** Exercise instructions **
Read the records and gather each line that includes "centre".
========
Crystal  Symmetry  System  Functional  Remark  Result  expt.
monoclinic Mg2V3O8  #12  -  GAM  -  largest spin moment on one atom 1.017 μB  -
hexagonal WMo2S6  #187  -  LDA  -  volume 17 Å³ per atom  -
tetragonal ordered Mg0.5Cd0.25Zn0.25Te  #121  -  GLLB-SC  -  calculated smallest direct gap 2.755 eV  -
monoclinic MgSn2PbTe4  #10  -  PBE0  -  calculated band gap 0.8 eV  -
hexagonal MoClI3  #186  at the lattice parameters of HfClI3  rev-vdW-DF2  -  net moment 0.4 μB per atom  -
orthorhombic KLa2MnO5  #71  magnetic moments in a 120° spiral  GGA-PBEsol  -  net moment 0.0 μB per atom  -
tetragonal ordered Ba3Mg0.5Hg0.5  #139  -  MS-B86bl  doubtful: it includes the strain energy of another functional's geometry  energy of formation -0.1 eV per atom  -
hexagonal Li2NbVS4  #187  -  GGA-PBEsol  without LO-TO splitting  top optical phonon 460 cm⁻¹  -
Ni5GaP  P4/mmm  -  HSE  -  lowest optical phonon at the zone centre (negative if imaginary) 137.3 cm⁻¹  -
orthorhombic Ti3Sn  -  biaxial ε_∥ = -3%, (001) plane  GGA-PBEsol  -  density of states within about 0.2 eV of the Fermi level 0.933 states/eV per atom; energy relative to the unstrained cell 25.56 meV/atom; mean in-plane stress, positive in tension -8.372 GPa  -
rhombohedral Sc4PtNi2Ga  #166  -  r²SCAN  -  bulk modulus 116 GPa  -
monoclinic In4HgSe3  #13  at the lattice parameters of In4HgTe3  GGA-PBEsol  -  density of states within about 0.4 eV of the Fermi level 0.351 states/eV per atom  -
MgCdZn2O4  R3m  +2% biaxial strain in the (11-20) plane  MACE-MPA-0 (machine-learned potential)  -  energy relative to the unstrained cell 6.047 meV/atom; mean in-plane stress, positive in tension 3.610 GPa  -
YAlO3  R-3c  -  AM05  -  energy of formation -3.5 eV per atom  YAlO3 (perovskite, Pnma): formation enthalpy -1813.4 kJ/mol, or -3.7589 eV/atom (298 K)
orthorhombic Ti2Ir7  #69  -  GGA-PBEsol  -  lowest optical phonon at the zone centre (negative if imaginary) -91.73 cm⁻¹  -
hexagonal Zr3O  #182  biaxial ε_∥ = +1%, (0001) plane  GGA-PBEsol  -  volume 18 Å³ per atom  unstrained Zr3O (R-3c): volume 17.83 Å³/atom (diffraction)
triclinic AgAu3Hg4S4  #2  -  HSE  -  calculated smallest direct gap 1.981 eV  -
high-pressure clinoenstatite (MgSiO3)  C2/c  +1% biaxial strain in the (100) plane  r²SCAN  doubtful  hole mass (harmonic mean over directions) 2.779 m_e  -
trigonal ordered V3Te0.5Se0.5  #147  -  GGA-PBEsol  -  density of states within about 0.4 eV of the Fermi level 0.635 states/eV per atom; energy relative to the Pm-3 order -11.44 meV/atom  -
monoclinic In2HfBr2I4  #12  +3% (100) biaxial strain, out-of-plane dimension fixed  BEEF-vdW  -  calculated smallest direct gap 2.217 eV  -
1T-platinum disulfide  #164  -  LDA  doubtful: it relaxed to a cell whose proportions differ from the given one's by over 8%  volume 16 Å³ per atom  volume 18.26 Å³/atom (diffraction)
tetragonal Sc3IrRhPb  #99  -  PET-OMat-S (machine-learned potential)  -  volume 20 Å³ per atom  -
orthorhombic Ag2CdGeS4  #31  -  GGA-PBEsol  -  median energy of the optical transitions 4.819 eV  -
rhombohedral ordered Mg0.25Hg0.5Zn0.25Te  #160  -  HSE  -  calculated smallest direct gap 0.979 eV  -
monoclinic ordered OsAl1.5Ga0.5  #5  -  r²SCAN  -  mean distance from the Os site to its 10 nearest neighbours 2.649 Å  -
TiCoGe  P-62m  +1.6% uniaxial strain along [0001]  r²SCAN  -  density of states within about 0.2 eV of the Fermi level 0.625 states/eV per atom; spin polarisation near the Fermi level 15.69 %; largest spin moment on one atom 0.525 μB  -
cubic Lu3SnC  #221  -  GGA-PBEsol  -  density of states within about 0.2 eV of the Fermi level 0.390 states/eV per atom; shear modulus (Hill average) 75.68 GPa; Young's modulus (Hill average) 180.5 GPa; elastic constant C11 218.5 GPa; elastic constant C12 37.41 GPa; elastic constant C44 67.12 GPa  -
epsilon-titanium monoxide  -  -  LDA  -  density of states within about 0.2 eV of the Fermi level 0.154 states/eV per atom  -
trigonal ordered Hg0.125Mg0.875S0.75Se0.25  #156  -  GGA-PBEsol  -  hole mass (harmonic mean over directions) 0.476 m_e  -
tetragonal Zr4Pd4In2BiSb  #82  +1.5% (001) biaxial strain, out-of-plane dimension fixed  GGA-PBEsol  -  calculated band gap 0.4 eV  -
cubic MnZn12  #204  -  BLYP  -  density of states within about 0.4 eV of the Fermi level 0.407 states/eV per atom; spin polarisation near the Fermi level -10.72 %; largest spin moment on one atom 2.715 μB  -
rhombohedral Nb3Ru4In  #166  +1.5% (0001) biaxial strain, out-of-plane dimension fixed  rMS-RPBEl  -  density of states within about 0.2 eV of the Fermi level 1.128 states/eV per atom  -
========
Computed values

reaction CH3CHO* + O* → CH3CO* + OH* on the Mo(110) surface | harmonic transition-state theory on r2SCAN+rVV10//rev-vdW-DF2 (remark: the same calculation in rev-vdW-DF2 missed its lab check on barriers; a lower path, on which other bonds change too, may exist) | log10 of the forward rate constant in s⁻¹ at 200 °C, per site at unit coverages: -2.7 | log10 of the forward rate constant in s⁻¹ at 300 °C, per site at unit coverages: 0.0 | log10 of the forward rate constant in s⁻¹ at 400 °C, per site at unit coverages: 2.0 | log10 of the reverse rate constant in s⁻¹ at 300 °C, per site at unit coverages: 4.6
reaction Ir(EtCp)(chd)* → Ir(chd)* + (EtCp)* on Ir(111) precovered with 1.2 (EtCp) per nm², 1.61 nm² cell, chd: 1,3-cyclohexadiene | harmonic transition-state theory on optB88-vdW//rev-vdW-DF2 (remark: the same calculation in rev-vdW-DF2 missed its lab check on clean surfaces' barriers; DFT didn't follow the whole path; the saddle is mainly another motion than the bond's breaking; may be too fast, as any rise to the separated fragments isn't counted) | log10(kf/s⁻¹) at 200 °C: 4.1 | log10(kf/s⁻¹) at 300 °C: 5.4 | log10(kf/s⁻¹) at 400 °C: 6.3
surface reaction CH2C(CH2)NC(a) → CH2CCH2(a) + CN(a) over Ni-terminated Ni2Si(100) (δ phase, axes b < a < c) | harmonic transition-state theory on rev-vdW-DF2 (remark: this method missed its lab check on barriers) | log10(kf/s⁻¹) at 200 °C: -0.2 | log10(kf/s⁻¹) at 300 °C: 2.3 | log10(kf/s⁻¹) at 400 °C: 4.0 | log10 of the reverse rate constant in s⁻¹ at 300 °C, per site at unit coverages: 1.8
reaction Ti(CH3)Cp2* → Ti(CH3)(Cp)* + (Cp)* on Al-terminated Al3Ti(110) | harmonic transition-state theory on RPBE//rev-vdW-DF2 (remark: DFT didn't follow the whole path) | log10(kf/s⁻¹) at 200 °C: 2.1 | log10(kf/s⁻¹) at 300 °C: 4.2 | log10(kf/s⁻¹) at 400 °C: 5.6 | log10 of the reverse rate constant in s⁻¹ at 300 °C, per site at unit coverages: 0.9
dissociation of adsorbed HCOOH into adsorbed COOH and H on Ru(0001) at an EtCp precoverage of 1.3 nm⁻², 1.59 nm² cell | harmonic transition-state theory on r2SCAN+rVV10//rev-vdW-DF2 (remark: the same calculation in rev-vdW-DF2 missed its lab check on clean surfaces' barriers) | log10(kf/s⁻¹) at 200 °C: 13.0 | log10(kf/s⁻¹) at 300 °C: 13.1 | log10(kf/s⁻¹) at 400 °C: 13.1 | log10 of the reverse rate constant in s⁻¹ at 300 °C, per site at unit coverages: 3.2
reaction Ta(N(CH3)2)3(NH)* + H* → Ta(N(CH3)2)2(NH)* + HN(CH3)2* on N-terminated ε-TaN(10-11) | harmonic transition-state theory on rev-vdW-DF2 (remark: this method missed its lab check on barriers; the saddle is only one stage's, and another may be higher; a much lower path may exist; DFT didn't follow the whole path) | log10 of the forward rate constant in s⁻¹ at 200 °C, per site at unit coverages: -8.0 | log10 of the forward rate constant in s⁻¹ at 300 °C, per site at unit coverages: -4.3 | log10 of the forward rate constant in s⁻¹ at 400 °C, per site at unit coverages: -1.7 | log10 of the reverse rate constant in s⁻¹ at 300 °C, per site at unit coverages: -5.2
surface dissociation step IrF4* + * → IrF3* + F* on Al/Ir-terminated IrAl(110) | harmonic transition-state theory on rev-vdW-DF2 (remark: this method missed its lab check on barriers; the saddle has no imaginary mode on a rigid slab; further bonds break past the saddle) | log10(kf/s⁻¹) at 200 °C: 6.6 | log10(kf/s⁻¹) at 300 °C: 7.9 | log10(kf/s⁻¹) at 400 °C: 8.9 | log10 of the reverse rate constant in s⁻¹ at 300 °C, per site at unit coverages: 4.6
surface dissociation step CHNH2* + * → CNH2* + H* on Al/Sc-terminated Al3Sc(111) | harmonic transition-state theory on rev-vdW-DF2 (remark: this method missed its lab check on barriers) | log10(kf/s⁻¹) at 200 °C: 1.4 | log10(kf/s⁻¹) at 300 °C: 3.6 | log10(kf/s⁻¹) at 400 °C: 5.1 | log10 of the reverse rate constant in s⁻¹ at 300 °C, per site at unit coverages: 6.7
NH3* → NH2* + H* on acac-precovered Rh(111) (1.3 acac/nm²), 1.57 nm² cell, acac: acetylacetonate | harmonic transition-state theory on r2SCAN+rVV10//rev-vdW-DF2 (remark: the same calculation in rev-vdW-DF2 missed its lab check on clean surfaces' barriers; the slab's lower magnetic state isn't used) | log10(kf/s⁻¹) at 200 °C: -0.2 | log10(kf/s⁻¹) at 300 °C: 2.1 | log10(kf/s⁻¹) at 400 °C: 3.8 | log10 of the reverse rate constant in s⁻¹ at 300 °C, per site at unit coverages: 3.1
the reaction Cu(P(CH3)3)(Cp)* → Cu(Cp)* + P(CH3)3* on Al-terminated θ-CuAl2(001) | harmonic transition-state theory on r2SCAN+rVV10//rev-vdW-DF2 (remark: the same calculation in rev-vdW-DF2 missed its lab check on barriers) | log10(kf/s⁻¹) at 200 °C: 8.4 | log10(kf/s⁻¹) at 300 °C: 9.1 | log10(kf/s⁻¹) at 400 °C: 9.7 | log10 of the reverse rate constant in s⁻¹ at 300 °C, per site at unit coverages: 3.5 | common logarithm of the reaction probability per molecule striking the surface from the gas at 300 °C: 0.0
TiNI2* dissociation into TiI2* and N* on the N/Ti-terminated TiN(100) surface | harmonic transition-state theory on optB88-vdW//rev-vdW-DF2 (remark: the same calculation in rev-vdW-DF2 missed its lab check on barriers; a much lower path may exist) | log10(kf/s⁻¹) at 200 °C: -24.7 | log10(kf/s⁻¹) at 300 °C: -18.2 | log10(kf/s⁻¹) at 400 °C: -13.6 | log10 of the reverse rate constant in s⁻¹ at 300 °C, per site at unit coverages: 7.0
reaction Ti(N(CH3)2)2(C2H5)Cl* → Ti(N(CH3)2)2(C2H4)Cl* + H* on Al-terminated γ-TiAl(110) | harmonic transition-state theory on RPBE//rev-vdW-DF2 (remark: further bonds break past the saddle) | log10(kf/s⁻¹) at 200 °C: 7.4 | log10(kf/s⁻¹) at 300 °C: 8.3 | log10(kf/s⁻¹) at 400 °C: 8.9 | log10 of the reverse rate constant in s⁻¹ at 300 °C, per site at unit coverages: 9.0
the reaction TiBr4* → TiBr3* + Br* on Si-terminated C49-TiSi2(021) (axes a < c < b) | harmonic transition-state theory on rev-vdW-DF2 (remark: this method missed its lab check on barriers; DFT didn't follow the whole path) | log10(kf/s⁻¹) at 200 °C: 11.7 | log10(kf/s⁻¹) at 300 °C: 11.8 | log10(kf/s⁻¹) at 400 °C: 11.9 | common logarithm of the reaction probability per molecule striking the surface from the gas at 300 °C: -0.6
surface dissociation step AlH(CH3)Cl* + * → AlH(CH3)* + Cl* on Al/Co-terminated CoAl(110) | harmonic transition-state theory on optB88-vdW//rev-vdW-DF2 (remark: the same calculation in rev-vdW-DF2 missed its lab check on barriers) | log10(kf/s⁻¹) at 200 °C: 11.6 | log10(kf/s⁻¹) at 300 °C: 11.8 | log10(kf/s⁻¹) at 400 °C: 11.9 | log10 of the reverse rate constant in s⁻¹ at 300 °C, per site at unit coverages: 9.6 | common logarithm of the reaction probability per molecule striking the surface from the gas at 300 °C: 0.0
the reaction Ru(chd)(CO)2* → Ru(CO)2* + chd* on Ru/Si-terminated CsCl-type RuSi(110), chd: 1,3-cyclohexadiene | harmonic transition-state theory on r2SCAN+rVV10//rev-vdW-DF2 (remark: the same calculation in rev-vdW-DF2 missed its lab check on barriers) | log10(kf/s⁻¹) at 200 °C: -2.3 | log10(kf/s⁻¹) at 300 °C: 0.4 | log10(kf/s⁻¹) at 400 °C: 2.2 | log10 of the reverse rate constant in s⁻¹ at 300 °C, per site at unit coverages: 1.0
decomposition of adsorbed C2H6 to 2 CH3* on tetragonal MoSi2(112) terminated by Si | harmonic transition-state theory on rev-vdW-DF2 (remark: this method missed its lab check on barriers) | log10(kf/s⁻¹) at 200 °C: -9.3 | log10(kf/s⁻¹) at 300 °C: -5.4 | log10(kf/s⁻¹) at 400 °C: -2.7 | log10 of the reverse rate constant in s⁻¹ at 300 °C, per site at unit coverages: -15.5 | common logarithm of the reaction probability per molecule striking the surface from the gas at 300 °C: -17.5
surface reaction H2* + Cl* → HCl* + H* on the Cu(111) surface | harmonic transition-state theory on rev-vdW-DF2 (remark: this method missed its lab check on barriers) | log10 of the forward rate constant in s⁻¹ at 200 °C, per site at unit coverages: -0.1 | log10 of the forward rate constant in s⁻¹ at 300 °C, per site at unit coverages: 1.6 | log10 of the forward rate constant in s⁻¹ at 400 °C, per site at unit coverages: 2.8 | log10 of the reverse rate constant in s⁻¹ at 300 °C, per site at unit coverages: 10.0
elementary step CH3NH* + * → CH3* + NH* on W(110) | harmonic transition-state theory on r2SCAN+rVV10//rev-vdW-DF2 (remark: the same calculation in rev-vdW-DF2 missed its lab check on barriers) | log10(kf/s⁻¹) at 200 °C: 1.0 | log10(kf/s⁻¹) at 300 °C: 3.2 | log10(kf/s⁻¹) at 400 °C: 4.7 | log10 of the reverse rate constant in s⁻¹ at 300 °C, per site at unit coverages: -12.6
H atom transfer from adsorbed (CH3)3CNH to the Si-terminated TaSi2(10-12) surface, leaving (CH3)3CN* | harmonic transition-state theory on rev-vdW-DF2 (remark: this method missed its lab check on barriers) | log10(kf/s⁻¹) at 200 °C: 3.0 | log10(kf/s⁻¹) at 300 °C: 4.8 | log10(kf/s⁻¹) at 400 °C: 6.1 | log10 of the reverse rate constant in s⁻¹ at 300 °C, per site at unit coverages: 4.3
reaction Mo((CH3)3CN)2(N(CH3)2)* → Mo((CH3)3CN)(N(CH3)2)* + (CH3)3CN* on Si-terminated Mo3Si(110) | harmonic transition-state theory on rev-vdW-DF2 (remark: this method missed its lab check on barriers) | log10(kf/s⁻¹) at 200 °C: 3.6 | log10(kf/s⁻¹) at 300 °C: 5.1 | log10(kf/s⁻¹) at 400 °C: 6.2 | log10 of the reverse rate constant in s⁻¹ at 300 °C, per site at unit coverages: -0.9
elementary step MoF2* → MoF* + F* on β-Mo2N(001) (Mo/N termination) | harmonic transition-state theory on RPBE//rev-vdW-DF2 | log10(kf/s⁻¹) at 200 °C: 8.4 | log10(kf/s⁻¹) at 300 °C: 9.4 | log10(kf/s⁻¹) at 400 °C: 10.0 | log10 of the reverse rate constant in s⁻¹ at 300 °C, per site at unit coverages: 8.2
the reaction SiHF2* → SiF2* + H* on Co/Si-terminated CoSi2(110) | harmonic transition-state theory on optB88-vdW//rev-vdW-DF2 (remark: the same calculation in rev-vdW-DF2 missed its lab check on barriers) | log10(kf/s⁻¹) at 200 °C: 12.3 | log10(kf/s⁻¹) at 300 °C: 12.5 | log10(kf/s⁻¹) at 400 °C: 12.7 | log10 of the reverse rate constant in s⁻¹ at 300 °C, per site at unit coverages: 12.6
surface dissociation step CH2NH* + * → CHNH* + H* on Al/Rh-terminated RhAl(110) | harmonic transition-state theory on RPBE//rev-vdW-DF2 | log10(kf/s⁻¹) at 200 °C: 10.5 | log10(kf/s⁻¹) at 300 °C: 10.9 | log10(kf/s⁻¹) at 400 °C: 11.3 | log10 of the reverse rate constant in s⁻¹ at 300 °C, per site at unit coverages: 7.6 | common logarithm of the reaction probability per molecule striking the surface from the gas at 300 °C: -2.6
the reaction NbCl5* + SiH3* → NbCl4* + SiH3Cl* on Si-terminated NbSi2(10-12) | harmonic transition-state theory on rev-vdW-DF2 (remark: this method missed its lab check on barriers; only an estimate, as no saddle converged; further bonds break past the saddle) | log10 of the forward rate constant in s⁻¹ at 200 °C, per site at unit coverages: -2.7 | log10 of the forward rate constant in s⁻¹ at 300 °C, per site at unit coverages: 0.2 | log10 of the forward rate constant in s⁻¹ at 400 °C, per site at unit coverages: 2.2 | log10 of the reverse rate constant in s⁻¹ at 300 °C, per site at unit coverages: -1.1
========
** Task answer **
Ni5GaP  P4/mmm  -  HSE  -  lowest optical phonon at the zone centre (negative if imaginary) 137.3 cm⁻¹  -
orthorhombic Ti2Ir7  #69  -  GGA-PBEsol  -  lowest optical phonon at the zone centre (negative if imaginary) -91.73 cm⁻¹  -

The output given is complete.